How the Fed creates money
The two forms of money created by the U.S. government are:
- Currency – printing bills or mint coins
- Federal Reserves – buying securities (treasury bills, notes, bonds) on the open market in exchange for cash to the public (Bank Deposits)
In order to develop the nation’s monetary policy, the Fed looks at many economic signs on a near-constant basis.
The Federal Reserve chairman accesses data about the economy every half hour when things are calm, and every 15 minutes when things aren’t.
Here are a few of the signs examined by the Fed:
- Consumer Price Index (CPI) – The change in price for a set of goods and services intended to represent what a typical consumer might purchase over a given period.
- Gross Domestic Product (GDP) – The total of all of goods produced in the United States. It is used as an indicator of the performance and growth of the economy.
- Housing Starts – An estimate of the number of housing units that started construction in a given period.

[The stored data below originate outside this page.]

Neither calculated nor measured, every value below is a machine-learned model's estimate of what the named method would find. Some random noise has been added.

Within the ML-estimated HSE06 approximation, the binding energy (energy released when two neutral defects form a neutral pair) for Si containing Ca on a host lattice site and one Nb atom in place of a host Si atom as nearest neighbours takes the value 3.5 eV.
Estimated interstitial trapping energy (energy before capture minus energy after, neutral charge states throughout) for the defect in germanium made by adding Mo at an interstitial site to the vacancy-centred N4V cluster (ML-estimated HSE06): about 1.7 eV.
Here the defect-pair binding energy for SiGe, ordered as zinc blende (the real alloy is random) with H at an interstitial site sitting right next to one Cu atom in place of a host Ge atom (remark: all defects neutral) is given by ML-estimated HSE06 as 1.47 eV.
Modelling the vacancy-dopant cluster As2Sb2V in Si with ML-estimated HSE06, one finds that the cluster binding energy (isolated neutral vacancy and dopants minus the neutral cluster) is 6.55 eV.
In this work, the neutral binding energy (referenced to the two isolated neutral defects, positive if pairing is favoured) for the first-neighbour pair formed by Cr at an interstitial site and an interstitial Ta atom in Si at the ML-estimated HSE06 level is 0.47 eV.
[ML-estimated HSE06] The binding energy (drop in energy from two distant neutral defects to one neutral pair) for the first-neighbour pair formed by one Sn atom in place of a host Ge atom and the B_Ge substitutional defect in SiGe is about 0.3 eV.

Machine-learning estimates, not calculations

cubic Pd(100)/cubic Mo$_{3}$Si(100); estimated r2SCAN+rVV10; work of separation 4.47 J/m²
monoclinic TaTe$_{2}$(20$\bar{1}$)/hexagonal Ta$_{2}$GaC(0001); estimated r2SCAN+rVV10; work of separation 1.76 J/m²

Surrogate-model predictions

According to estimated r2SCAN+rVV10, the Pt₂Ge₃(100) (Pnma)/MnBi(101̄0) (P6₃/mmc) interface has a work of interfacial separation of 1.89 J/m².
At the estimated r2SCAN+rVV10 level, the TiAl₃(101) (I4/mmm)/TaIrTe₄(001) (Pmn2₁) interface shows a work of interfacial separation of 1.14 J/m².
According to estimated r2SCAN+rVV10, the LaRh(010) (Cmcm)/Be(0001) (P6₃/mmc) interface has a work of interfacial separation of 2.22 J/m².
According to estimated r2SCAN+rVV10, Fm-3m Ir(111) on P-62m NaO(0001) (remark: this method failed a lab check: work of separation) has a work of interfacial separation of 1.03 J/m².
At the estimated r2SCAN+rVV10 level, the Cu(110) (Fm3̄m)/Hf(0001) (P6₃/mmc) interface shows a work of interfacial separation of 3.83 J/m².
According to estimated r2SCAN+rVV10, the WO₃(001) (P4/nmm)/AgScSe₂(101̄2) (P3̄m1) interface has a work of interfacial separation of 0.44 J/m².
At the estimated r2SCAN+rVV10 level, the ScB₁₂(110) (Fm3̄m)/YPd₃(111) (Pm3̄m) interface shows a work of interfacial separation of 3.47 J/m².
According to estimated r2SCAN+rVV10, the Y₄C₅(010) (Pbam)/TbNiSb(110) (F4̄3m) interface (remark: this method failed a lab check: work of separation) has a work of interfacial separation of 2.33 J/m².
According to estimated r2SCAN+rVV10, the V₆Si₅(011) (Ibam)/TaB(010) (Cmcm) interface has a work of interfacial separation of 4.75 J/m².
According to estimated r2SCAN+rVV10, the CrSb(0001) (P6₃/mmc)/TaTe₄(100) (P4/mcc) interface has a work of interfacial separation of 1.33 J/m².
At the estimated r2SCAN+rVV10 level, the ZnTe(110) (F4̄3m)/CsPbBr₃(110) (Pm3̄m) interface shows a work of interfacial separation of 0.31 J/m².
According to estimated r2SCAN+rVV10, the MgTe₂O₅(010) (Pbcn)/TiO₂(100) (P4₂/mnm) interface has a work of interfacial separation of 0.57 J/m².
According to estimated r2SCAN+rVV10, the ZrTe₂(0001) (P3̄m1)/CsCuO(100) (Cmcm) interface (remark: this method failed a lab check: work of separation) has a work of interfacial separation of 0.47 J/m².
At the estimated r2SCAN+rVV10 level, the Nb₆C₅(110) (C2/m)/Pt(100) (Fm3̄m) interface shows a work of interfacial separation of 4.6 J/m².
According to estimated r2SCAN+rVV10, the Mn₂Au(103) (I4/mmm)/CuGaSe₂(110) (I4̄2d) interface (remark: this method failed a lab check: work of separation) has a work of interfacial separation of 1.51 J/m².
At the estimated r2SCAN+rVV10 level, the ZrO₂(111) (Fm3̄m)/Na₂PtO₂(001) (Immm) interface shows a work of interfacial separation of 0.71 J/m².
Estimated by a model fitted to DFT

compound; system; method; binding energy of the neutral pair [eV]
2H-WS2; Mo atom occupying a W site next to Se substituting for S; ML-HSE06; -0.1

Machine-learning estimates, not calculations

Calculations on a defect pair of Cd substituting for Ga and an In vacancy defect in CuAu-type In0.5Ga0.5As (compositionally ordered alloy) with ML-predicted HSE06 yield a binding energy Eb (Cd_Ga′ + Vac_In′ → (Cd_Ga–Vac_In)′′, isolated defects minus complex) of 0.06 eV.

These calculated values have been blurred a little, so none is exact

formula & space group & system & method & result \\
\hline
HfO2 & Pca21 & Sc on Hf's site next to Sc on Hf's site & approximate DFT-HSE06 & binding energy ($\mathrm{Sc_{Hf}}^{-}$ + $\mathrm{Sc_{Hf}}^{-}$ → ($\mathrm{Sc_{Hf}}$-$\mathrm{Sc_{Hf}}$)$^{2-}$, energy cost of separating the pair) -0.4 eV \\
4H-SiC & - & ($\mathrm{Sc_{Si}}$ + $\mathrm{Ga_{Si}}$) complex & approximate DFT-HSE06 & binding energy ($\mathrm{Ga_{Si}}^{-}$ + $\mathrm{Sc_{Si}}^{-}$ → ($\mathrm{Ga_{Si}}$-$\mathrm{Sc_{Si}}$)$^{2-}$, energy cost of separating the pair) -0.72 eV \\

Estimated by a model fitted to DFT

rhombohedral LaAlO3, Al_La-Zr_La complex by ML-HSE06 -> binding energy of the +1 complex 0.23 eV
zinc(II) oxide, interstitial vanadium diffusion, q = +4 by surrogate r2SCAN -> migration barrier 1.41 eV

- Nonfarm Payroll Employment – The total number of payroll jobs that are not in the farming business.
- S&P Stock Index – The Standard & Poor Index shows the changes in price in a wide variety of stock. It indicates the confidence consumers and businesses have in the economy.
In the final analysis, the Federal Reserve is a compromise between a nationalized banking system and a completely private one. It is unique among the world’s central banks because of its hybrid nature.
- Before the Fed’s creation in 1913, there were over 30,000 different currencies floating around in the United States.
- The Fed decides how much money should be printed annually. In 2010, $974 million was printed. In contrast, $30 billion of Monopoly board-game money is printed each year.
- Former Fed Chairman Alan Greenspan has a tic in his right eyebrow. Investors measured how high he raised it while talking, saying it was a better indicator of whether interest rates were going up.